I read the essay in the context of the widespread denunciation and protests against the refugee ban. The American people are not going to sit idly by and let the new administration destroy what is most valuable about our nation and its high ideals. I believe that. And we will learn, as conservatives are often ones to remind us, how limited is the power of the government in the face of other social institutions such as the church, business, the media, non-profits, families, etc.
Maybe we will even have a renewal of the social fabric and participatory democracy--in other words, citizenship--in the wake of this catastrophe, as people across the ideological spectrum are drawing together in their opposition?
Here are the encouraging final paragraphs of Cohen's essay, which come after the warning that things will get worse than the first week, so we must be prepared for that:
In the end, however, he will fail. He will fail because however shrewd his tactics are, his strategy is terrible—The New York Times, the CIA, Mexican Americans, and all the others he has attacked are not going away. With every act he makes new enemies for himself and strengthens their commitment; he has his followers, but he gains no new friends. He will fail because he cannot corrupt the courts, and because even the most timid senator sooner or later will say “enough.” He will fail most of all because at the end of the day most Americans, including most of those who voted for him, are decent people who have no desire to live in an American version of Tayyip Erdogan’s Turkey, or Viktor Orban’s Hungary, or Vladimir Putin’s Russia.
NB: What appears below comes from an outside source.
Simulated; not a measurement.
{"formula": "Ba8SrAg2", "space_group": "C2/m", "property": "relaxed structure and formation energy", "method": {"name": "r²SCAN", "program": "dft", "known_error": "On alloys and other crystals with few anions or none in our tests, it missed measured formation enthalpies by 0.05 eV per atom and volumes by 1.5% on average. Its competing phases and elements may have used any of our builds. Put on one zero, their energies agreed within 0.13 meV per atom in nine of ten, but about one magnetic run in fifty ended in another state."}, "notes": ["The hull is built from a list of measured and predicted phases of these elements, in the same method. Most of those were relaxed by a learned potential and then loosely by DFT, which in a few left the potential's cell as it was.", "In our tests the cohesive energies of 22 transition metals missed by 0.4 eV per atom on average, and a compound carries its elements' errors in proportion.", "The states at the Fermi level are averaged over about 0.1 eV.", "A label such as Ba1 counts that element's sites, in the structure's order.", "The formation energy is relative to bcc Ba, fcc Sr (ferromagnetic in r²SCAN, unlike the real metal; the moments lower that metal by about 8 meV per Sr atom) and fcc Ag.", "Our list of phases has no other structure of this formula, so none was compared.", "r²SCAN can give a metal moments that are too large, or that the real one lacks, and can choose the wrong order."], "values": {"formation_energy_eV_per_atom": -0.045, "energy_above_hull_meV_per_atom": 67, "cohesive_energy_eV_per_atom": 2.21, "band_gap_eV": 0.0, "states_at_fermi_level_per_eV_per_atom": 1.01, "unenhanced_sommerfeld_coefficient_mJ_per_K2_per_mol_of_atoms": 2.38, "density_g_per_cm3": 3.77, "volume_Å3_per_atom": 56.08, "magnetic_order": "ferromagnetic", "kind_of_order_is_decided_in_this_method": true, "net_moment_μB_per_formula_unit": 1.49, "dimensions_of_bonding": 3, "is_polar": false, "nearest_neighbours_Å": {"Sr–Ag": 3.22, "Ba–Ag": 3.36}, "neighbours": {"Ba1": "1 Ag at 3.67 Å, 1 Sr at 3.96 Å and 6 Ba at 4.25 to 4.51 Å", "Ba2": "1 Ag at 3.51 Å and 10 Ba at 4.51 to 4.75 Å", "Ba3": "2 Ag at 3.36 and 3.41 Å (101° apart), 1 Sr at 4.00 Å and 6 Ba at 4.25 to 4.56 Å", "Sr": "2 Ag at 3.22 Å (180° apart) and 6 Ba (2 at 3.96 and 4 at 4.00 Å)", "Ag": "1 Sr at 3.22 Å and 6 Ba at 3.36 to 3.67 Å"}, "lowest_mixture_of_other_formulas": [{"formula": "Ba13Sr2", "space_group": "P-1", "share_of_atoms": 0.634, "formation_energy_eV_per_atom": -0.022, "structure_is_from": "Alexandria"}, {"formula": "BaAg", "space_group": "Pnma", "share_of_atoms": 0.347, "formation_energy_eV_per_atom": -0.267, "structure_is_from": "the Materials Project"}, {"formula": "Ba2Sr3Ag4", "space_group": "P2_1/c", "share_of_atoms": 0.019, "formation_energy_eV_per_atom": -0.25, "structure_is_from": "Alexandria"}], "energy_above_that_mixture_meV_per_atom": 67}, "structure": {"cell": {"a": 15.101, "b": 10.165, "c": 8.038, "beta": 89.92}, "sites": [["Ba", "4i", 0.1366, 0, 0.5788], ["Ba", "4i", 0.3927, 0, 0.2902], ["Ba", "8j", 0.1525, 0.2838, 0.1924], ["Sr", "2a", 0, 0, 0], ["Ag", "4i", 0.2133, 0, 0.0121]], "relaxed_in": "r²SCAN", "before_relaxation": {"source": "a calculated one from the Alexandria database", "space_group": "C2/m", "cell": {"a": 15.171, "b": 10.35, "c": 7.827, "beta": 91.72}, "sites": [["Ba", "4i", 0.1349, 0, 0.5711], ["Ba", "4i", 0.387, 0, 0.2956], ["Ba", "8j", 0.1495, 0.2892, 0.1889], ["Sr", "2a", 0, 0, 0], ["Ag", "4i", 0.211, 0, 0.0123]]}}, "notes_on_the_results": {"notes": ["DFT reaches this structure both by itself and after a learned potential has taken the relaxation's first steps. No distortion of lower symmetry was looked for, except any that an order of spins or orbitals brings, so the crystal may be unstable against one."]}, "run_times": {"relaxation_and_ground_state": ["The learned potential PET-MAD, first guess at the structure, which DFT may not use (11 atoms): 12 s on 4 vCPUs (AMD EPYC).", "r²SCAN single point, 3 runs (11 atoms): from 11 s (50 k-points, light settings) to 50 s (18 k-points, spin-polarised) on 4 vCPUs (AMD EPYC), summing to 1.8 min.", "r²SCAN single point, 9 runs (spin-polarised, light settings): from 22 s (11 atoms, 60 k-points) to 6.6 min (22 atoms, 32 k-points) on 16 vCPUs, summing to 16 min.", "r²SCAN relaxation, 12 runs: from 20 s (11 atoms, 144 k-points, 2 steps) to 3.5 min (22 atoms, 36 k-points, spin-polarised, 6 steps) on 16 vCPUs (AMD EPYC), summing to 19 min.", "r²SCAN single point with band energies (11 atoms, 150 k-points, bands at 121 k-points, spin-polarised): 85 s on 16 vCPUs (AMD EPYC).", "Together these used 10 vCPU-hours."]}}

There was nothing unanticipated in this first disturbing week of the Trump administration. It will not get better. Americans should therefore steel themselves, and hold their representatives to account. Those in a position to take a stand should do so, and those who are not should lay the groundwork for a better day. There is nothing great about the America that Trump thinks he is going to make; but in the end, it is the greatness of America that will stop him.